During the hearing, the Justices sometimes ask questions or offer comments, but the Court will not decide the case during the public hearing. The questions and comments of a Justice do not indicate the manner in which that Justice intends to vote or analyze the case. At the conclusion of the hearing, the case is deemed to have been "submitted" to the Court for decision.
Following the hearing, the Court meets in private to discuss the case and to agree preliminarily on how the case is to be decided. A Justice is selected to author an opinion of law, explaining the Court's decision. When the proposed opinion is written, it is circulated among the Justices. Some agree, some ask for revisions, and some disagree. In response to the proposed opinion, another Justice may write a dissenting opinion or an opinion expressing a separate point of view. During the process, the Justices sometimes change their minds regarding the proper outcome of the case. When each Justice has has concurred in the final draft of one of the circulating opinions, the case is decided. All of the grant cases submitted to the Court are expected to be decided by July 31 of each year.
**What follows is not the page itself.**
Calculated properties

crystal & space group & theory & result \\
\hline
Ga$_{2}$NP & No. 156 & PBE & mass density 4.744 g/cm^3; mean nearest-neighbour distance 2.089 angstrom; lattice parameter a 3.554 angstrom; c lattice constant 5.902 angstrom; average distance from the Ga site to the atoms in its nearest-neighbour shell 2.089 angstrom \\
PdCd$_{2}$ & No. 140 & PBEsol & mass density 9.541 g/cm^3; mean nearest-neighbour distance 2.759 angstrom; lattice parameter a 6.391 angstrom; c lattice constant 5.646 angstrom; mean distance between the cadmium site and the 15 closest atoms 3.209 angstrom \\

In addition to the applications for leave to appeal and the other papers concerning appeals from lower courts, the Supreme Court also reviews a great number of administrative matters. The Michigan Constitution places on the Supreme Court the responsibility to supervise the entire state court system. As a result, the Supreme Court must consider a wide variety of matters relating to court rules, rules of evidence, disciplinary rules, administrative orders, appointments to various boards, budgetary matters, and a host of related concerns.
These administrative matters are discussed and decided by the Court during regular conferences. Where there is a proposal to change a court rule or take other action, the Court will generally publish the proposal for comment. The Court will decide what action to take after reviewing comments from the bench, bar, and public.